Threat Intelligence 5 min read

Shadow IT Risks: How to Find the Hidden Assets Attackers Already See

Max, Technical Director·28 March 2026

The Scale of Shadow IT in 2026

Gartner estimates that shadow IT accounts for 30-40% of IT spending in large enterprises. Cisco's Annual Internet Report found that the average organisation has 15-22x more cloud services in use than the IT department has sanctioned. These are not just employees using personal Dropbox accounts. Shadow IT in the security context means unmanaged internet-facing infrastructure: the staging server that was never decommissioned, the subdomain pointed at a legacy CMS, the API endpoint deployed by a contractor who left two years ago, the cloud storage bucket created for a one-off data migration. Each of these assets is visible to anyone scanning the internet — including automated attack tools that map targets 24 hours a day.

Real-World Shadow IT Breaches

The Capital One breach in 2019 originated from a misconfigured WAF on a forgotten cloud resource. The Twitch source code leak in 2021 was traced to an improperly secured internal server that was exposed to the internet. In 2024, a major UK law firm suffered a data breach through a test environment that had been running with production data and default credentials for 18 months. The common thread is not sophisticated hacking — it is overlooked infrastructure. Attackers increasingly use automated tools that continuously scan the internet for newly exposed assets. Shodan indexes new devices within hours of them appearing online. An asset your team forgot about is an asset an attacker will find.

  • Capital One (2019): misconfigured WAF on forgotten cloud resource — 106 million records
  • Twitch (2021): exposed internal server — full source code leak
  • MOVEit (2023): zero-day in widely deployed but poorly monitored file transfer tool
  • Average time from shadow IT deployment to attacker discovery: days to weeks

Why Traditional Approaches Fail

Manual asset inventories are outdated within hours of completion. Spreadsheet-based tracking relies on humans remembering to update records every time infrastructure changes — which in cloud-native organisations happens multiple times per day. Network scanning tools only find assets on known IP ranges, missing cloud resources deployed outside sanctioned accounts. CMDB (Configuration Management Database) systems depend on accurate inputs and integration with every deployment pipeline, which rarely exists in practice.

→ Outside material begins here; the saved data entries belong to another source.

Simulation summary

| formula | theory | remark | result |
|---|---|---|---|
| amorphous 75ZnO-20WO3-5MgO (mol%) | r2SCAN+rVV10 | a learned potential made the glass | material density 5.833 g/cm^3; Young's modulus of elasticity 66.2 GPa; average coordination number of the cations 4.42; mean bond length 1.952 Å; ΔE_form -1.83 eV/atom |
| amorphous Si10B20N30H40 (ρ = 2.261 g/cm³) | r2SCAN+rVV10 | a learned potential made the glass | Young's modulus of elasticity 146 GPa; mean bond length 1.600 Å; ΔE_form -0.552 eV/atom; pressure (−Tr(σ)/3) 9.2 GPa |
| amorphous 88.9SiO2-11.1K2O (mol%) | r2SCAN with HSE06's shift | a learned potential made the glass | calculated Tauc gap 6.61 eV; refractive index at 633 nm 1.478 |
| amorphous Sb28Te44Se28 | r2SCAN with HSE06's shift | a learned potential made the glass | refractive index at 1550 nm 4.662 |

According to r²SCAN, SrGaSn [P63/mmc] has a bulk elastic modulus of 43 GPa.

At the r²SCAN level, Ti$_{3}$CO [C2/c, no. 15] shows a bulk elastic modulus of 187 GPa.

At the r²SCAN level, MnPd$_{5}$ [P-62m, no. 189] shows a bulk elastic modulus of 168 GPa.

At the r²SCAN level, CoAsS [Pmn2$_{1}$, no. 31] shows a bulk elastic modulus of 141 GPa.

According to r²SCAN, BaSn2Br6 [P-31m] has a bulk elastic modulus of 21 GPa.

According to r²SCAN, Ba$_{3}$Ir$_{2}$O$_{7}$ [I4/mmm, no. 139] has a bulk elastic modulus of 140 GPa.

At the r²SCAN level, SrZr(BO$_{3}$)$_{2}$ [R-3, no. 148] shows a bulk elastic modulus of 110 GPa.

At the r2SCAN+rVV10 level, HfO2 [P42/nmc] shows a bulk elastic modulus of 210 GPa. As measured, HfO2 (PbCl2 type, Pnma) has a bulk modulus of 340 GPa.

According to r2SCAN+U+rVV10, YMoO$_{3}$ [Pnma, no. 62] has a bulk elastic modulus of 190 GPa.

At the PBEsol level, HfZr$_{5}$N$_{6}$ [P6$_{3}$/mcm, no. 193] shows a bulk elastic modulus of 268 GPa.

According to r²SCAN, BaAu$_{2}$Cd$_{5}$ [Immm, no. 71] has a bulk elastic modulus of 55 GPa.

According to r²SCAN, terbium titanium nitride (TbTi4N6) [Cmcm] has a bulk elastic modulus of 239 GPa.

According to r²SCAN, Th2Rh3Sn5 [Cmc21] has a bulk elastic modulus of 116 GPa.

According to r²SCAN, Gd$_{2}$MoO$_{6}$ [C2/c, no. 15] has a bulk elastic modulus of 119 GPa.

According to r²SCAN, Hf$_{5}$Ga$_{2}$C$_{3}$ [R-3m, no. 166] has a bulk elastic modulus of 161 GPa.

According to r2SCAN+U, CaMnSi2O6 [C2/c] has a bulk elastic modulus of 107 GPa. Experiment gives it a bulk modulus of 97.3 GPa (single crystal, high-pressure single-crystal X-ray diffraction).

At the r²SCAN level, inverse Heusler Mn$_{2}$CoSi [F-43m, no. 216] shows a bulk elastic modulus of 167 GPa.

According to r²SCAN, clinoenstatite (MgSiO$_{3}$) has a bulk elastic modulus of 116 GPa. Measurements on MgSiO3 (P21/c) find a bulk modulus of 111 GPa (clinoenstatite, 300 K).

According to r²SCAN, Ti$_{2}$Pd$_{2}$Au [Cmcm, no. 63] has a bulk elastic modulus of 167 GPa.

At the r²SCAN level, ZnAlPS [R3m, no. 160] shows a bulk elastic modulus of 83 GPa.

According to r2SCAN+U, dolomite-type MnSn(BO$_{3}$)$_{2}$ has a bulk elastic modulus of 153 GPa.

According to r²SCAN, pyrochlore Gd$_{2}$Zr$_{2}$O$_{7}$ has a bulk elastic modulus of 177 GPa. Experimentally, it has a bulk modulus of 174 GPa (ultrasonic pulse-echo).

According to r²SCAN, V$_{2}$MoRe [Fm-3m, no. 225] has a bulk elastic modulus of 273 GPa.

At the r2SCAN+rVV10 level, K$_{2}$LiSb [Cmcm, no. 63] shows a bulk elastic modulus of 16 GPa.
{"formula": "NbMo2Al8", "case": "(100)-oriented film, about 14 Å thick (on the ordered crystal's own axes)", "xc": "r2SCAN meta-GGA", "workfunction [eV]": 3.85}
{"formula": "Pt2Al3", "case": "(11-20)-oriented film, about 8 Å thick, with Ge for the outermost Al", "xc": "r2SCAN meta-GGA", "workfunction [eV]": 4.77}
{"formula": "Ca2Cu4SiGe", "sg": "P-3m1", "case": "(10-10) surface, 7.1 Å film", "xc": "optB88-vdW", "workfunction [eV]": 3.60}
{"formula": "hexagonal TaSnSe2", "sg": "P63/mmc", "case": "(11-20) surface plane, 5.1 Å film", "xc": "DFT (PBEsol)", "workfunction [eV]": 4.64}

The fundamental problem is that discovery must be continuous and attacker-perspective, not periodic and internally-focused.

How EASM Eliminates Shadow IT Blind Spots

External Attack Surface Management platforms like Hadrian solve shadow IT by working from the outside in — the same perspective an attacker has. Starting from your known domains and IP ranges, the platform maps outward using DNS enumeration, certificate transparency logs, web crawling, and cloud provider API integration. It discovers every asset that is publicly reachable and associated with your organisation, regardless of whether it exists in your CMDB. Newly discovered assets trigger automatic alerts with risk classification. The security team sees what was found, when it appeared, and what risk it poses. At Kyanite Blue, shadow IT discovery is one of the most immediate value deliverables when we deploy Hadrian — clients routinely discover 20-40% more internet-facing assets than they knew existed.

Frequently Asked Questions

What is shadow IT?

Shadow IT refers to any technology — hardware, software, cloud services, or infrastructure — used within an organisation without the knowledge or approval of the IT or security team. In a security context, it specifically means internet-facing assets that are not included in the organisation's asset inventory and therefore not monitored or protected.

How do I discover shadow IT in my organisation?

The most effective approach is External Attack Surface Management (EASM). Platforms like Hadrian continuously scan from the attacker's perspective to discover all internet-facing assets associated with your organisation. This catches forgotten subdomains, rogue cloud instances, and legacy infrastructure that internal tools miss.

Is shadow IT always malicious?

No. Most shadow IT is created by well-meaning employees or teams trying to move fast. A developer spins up a test server, a marketing team creates a landing page, a contractor deploys an API endpoint. The risk is not intent — it is that these assets exist outside security monitoring and often lack proper hardening.